**Exercise**: From the text on the Twitter takeover, list every sentence that is no more than three words long, in order of appearance.

Yes and no. The acquisition is now complete, so we can judge what led up to that. And it was terribly done. The dude made an offer on a lark, thought he could wiggle out, and discovered that, however much he normally can get away with shenanigans, a Delaware chancery judge was not among the people who would let him slide. So he was forced to buy a business he had spent months trashing publicly. He easily lost $20 billion the moment the deal closed. It's one of the most spectacular own-goals in business history.
We can also start judging the actual takeover. There is absolutely no reasonable business goal that justifies the level of chaos and mismanagement during the takeover. Even if one believes that cutting 75-80% of the staff was necessary, it was very poorly done. If someone had wanted to maximize the level of media attention, they could have hardly done better than all the dramatics.
So is it possible that he'll pull Twitter out of a dive and turn it into a functioning business again? Yes. Network-effects businesses are notoriously hard to kill, which is why Twitter survived all these years despite its problems. But it it likely he'll ever turn a profit on it? I doubt it.

**Records**:
SrSnF$_6$ (strontium tin fluoride) (#225)
functional: TASK
remark: doubtful
harmonic average of the effective mass of holes over crystal directions: 7.394 m_0

A15 Cr3Pt (Pm-3n), at 3 GPa
functional: MS-B86bl
volume per atom: 12 Å^3/atom
lab value: Cr3Pt (Pm-3n) at ambient pressure: volume = 13.03 Å³/atom (diffraction)

Rb$_3$Bi$_3$Te$_2$SSe$_3$ (#8)
functional: PBEsol+D3
electron effective mass m*: 0.17 m_0

Ga$_3$AlSbN$_3$ (#6)
functional: MACE-MPA-0 (machine-learned potential)
bulk modulus B: 56 GPa

YAuF6 (R-3)
functional: SevenNet-l3i5 (machine-learned potential)
remark: doubtful: it relaxed to a cell whose proportions differ from the given one's by over 8%
lowest zone-center optical phonon frequency (negative if imaginary): -163.3 1/cm

Cs$_4$Mg$_2$Zn$_2$As$_3$P (#42)
functional: DFT-PBEsol
lowest zone-center optical phonon frequency (negative if imaginary): 54.97 1/cm

ScAlO$_3$ (scandium aluminum oxide) (#155)
functional: PET-OMAD-S (machine-learned potential)
volume per atom: 10 Å^3/atom
lab value: ScAlO3 (Pnma): volume = 9.30 Å³/atom (283 K, diffraction)

RuGe$_2$ (ruthenium germanide) (#12)
functional: LDA (VWN)
density of states N(E) averaged over approximately E$_F$ ± 0.2 eV: 0.241 states/eV per atom

DyCoSi$_3$ (dysprosium cobalt silicide) (#107), at the lattice parameters of DyIrSi$_3$
functional: HSE12s
calculated band gap: 0.0 eV

Zr$_2$TaNbO$_8$F$_2$ (#3), +0.75% isotropic strain within the (001) plane
functional: PET-OMAD-S (machine-learned potential)
energy relative to the unstrained structure: 1.428 meV/atom
average in-plane stress (tensile positive): 2.261 GPa

intermetallic AlLaCu (#129)
functional: DFT-HSE06
volume per atom: 22 Å^3/atom

Cs$_2$Hg$_2$Br$_2$I$_3$Cl (#6)
functional: PBEsol+D3
remark: doubtful
harmonic average of the effective mass of holes over crystal directions: 2.114 m_0

In$_2$Al$_2$PSb$_3$ (#115)
functional: GAM
volume per atom: 31 Å^3/atom

Na$_2$TlInCl$_4$ (sodium thallium indium chloride) (#10), at the lattice parameters of Na$_2$TlInBr$_4$
functional: DFT-PBEsol
remark: without LO-TO splitting
highest-frequency Γ mode without LO–TO splitting: 140 1/cm

CsMgAuSe$_2$ (cesium magnesium gold selenide) (#13)
functional: DFT-PBEsol
remark: doubtful: it relaxed to a cell whose proportions differ from the given one's by over 8%
harmonic average of the effective mass of holes over crystal directions: 0.464 m_0
G$_{Hill}$: 9.91 GPa
E$_{Hill}$: 25.82 GPa
ν (Hill average): 0.303
longitudinal sound velocity v$_l$ (polycrystalline): 2.436 km/s

ordered YSi$_{0.5}$Ge$_{1.5}$ (#20)
functional: DFT-PBEsol
density of states N(E) averaged over approximately E$_F$ ± 0.4 eV: 0.361 states/eV per atom
highest phonon frequency at q = 0 for the cell used in the calculation: 341.2 1/cm
ΔH$_{mix}$ relative to YSi$_2$ (I41/amd) and YGe$_2$ (I41/amd): 14.40 meV/atom

intermetallic Hf$_4$Al (#87)
functional: HISS
lowest zone-center optical phonon frequency (negative if imaginary): 66.46 1/cm

intermetallic ZrTa$_2$W (#123)
functional: EAM (force field)
G$_{Hill}$: 69.57 GPa
E$_{Hill}$: 186.0 GPa
elastic stiffness c11: 251.1 GPa
elastic stiffness c12: 165.4 GPa
elastic stiffness c13: 160.3 GPa
elastic stiffness c33: 239.8 GPa

Ta4Pt (Fmmm)
functional: MS-PBEl
volume per atom: 17 Å^3/atom

CsNa2TlCl4 (P2/m)
functional: DFT-PBEsol
harmonic average of the effective mass of holes over crystal directions: 1.354 m_0
G$_{Hill}$: 9.59 GPa
E$_{Hill}$: 24.93 GPa
ν (Hill average): 0.299
longitudinal sound velocity v$_l$ (polycrystalline): 2.958 km/s

intermetallic LaMgAg$_2$In$_2$ (#164)
functional: r2SCAN+SOC
calculated band gap: 0.0 eV

CsKAgSb (cesium potassium silver antimonide) (#11), under biaxial strain of -3.6% in the (001) plane, other dimensions fixed
functional: DFT-HSE06
average nearest-neighbour interatomic distance: 3.166 Å
shortest Cs–neighbor distance in the first coordination shell: 3.730 Å
distance from cesium to the furthest atom in its first coordination sphere: 4.118 Å

GeBiTe$_2$Se (#5), -0.5% isotropic strain within the (001) plane
functional: HSE06+D3(BJ)
calculated direct band gap: 0.488 eV
energy relative to the unstrained structure: 0.371 meV/atom
average in-plane stress (tensile positive): -0.398 GPa

InAl$_4$P$_2$Sb$_3$ (#160), at the lattice parameters of InAl$_4$P$_2$As$_3$
functional: DFT (LDA)
calculated band gap: 0.0 eV

intermetallic AuPt$_2$ (#164)
functional: DFT-r2SCAN
Debye temperature from elastic wave velocities: 198.7 K

ZrInAl2 (I-4m2)
functional: DFT-PBEsol
remark: without LO-TO splitting
highest-frequency Γ mode without LO–TO splitting: 310 1/cm

Cs4OBrI (I4mm, No. 107)
functional: DFT-r2SCAN
lowest zone-center optical phonon frequency (negative if imaginary): 19.27 1/cm

YNb$_2$Ge$_2$ (yttrium niobium germanide) (#139), at the lattice parameters of YV$_2$Ge$_2$
functional: DFT-r2SCAN
density of states N(E) averaged over approximately E$_F$ ± 0.2 eV: 0.272 states/eV per atom
direction-averaged ω$_p$: 4.565 eV
basal-plane Drude plasma energy ħω_p: 5.101 eV
bulk resistivity × MFP, directional mean: 17.80 10⁻¹⁶ Ω m²
product of resistivity and electron mean free path in the ab plane: 15.05 10⁻¹⁶ Ω m²
ρ$_0$ × λ (∥ c): 28.06 10⁻¹⁶ Ω m²

ε-Au$_3$In, under biaxial strain of +1.5% in the (001) plane, other dimensions fixed
functional: DFT-HSE06
calculated band gap: 0.0 eV

intermetallic TiMoRu$_3$Co$_3$ (#115)
functional: BLYP
volume per atom: 14 Å^3/atom

intermetallic Hf$_8$Pd (#139), under an applied pressure of 3 GPa
functional: BLYP
density of states N(E) averaged over approximately E$_F$ ± 0.2 eV: 1.408 states/eV per atom

Sr3CaS2O2 (Cmmm)
functional: DFT-r2SCAN
volume per atom: 22 Å^3/atom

**Response for this exercise**:
- Yes and no.
- Yes.
- I doubt it.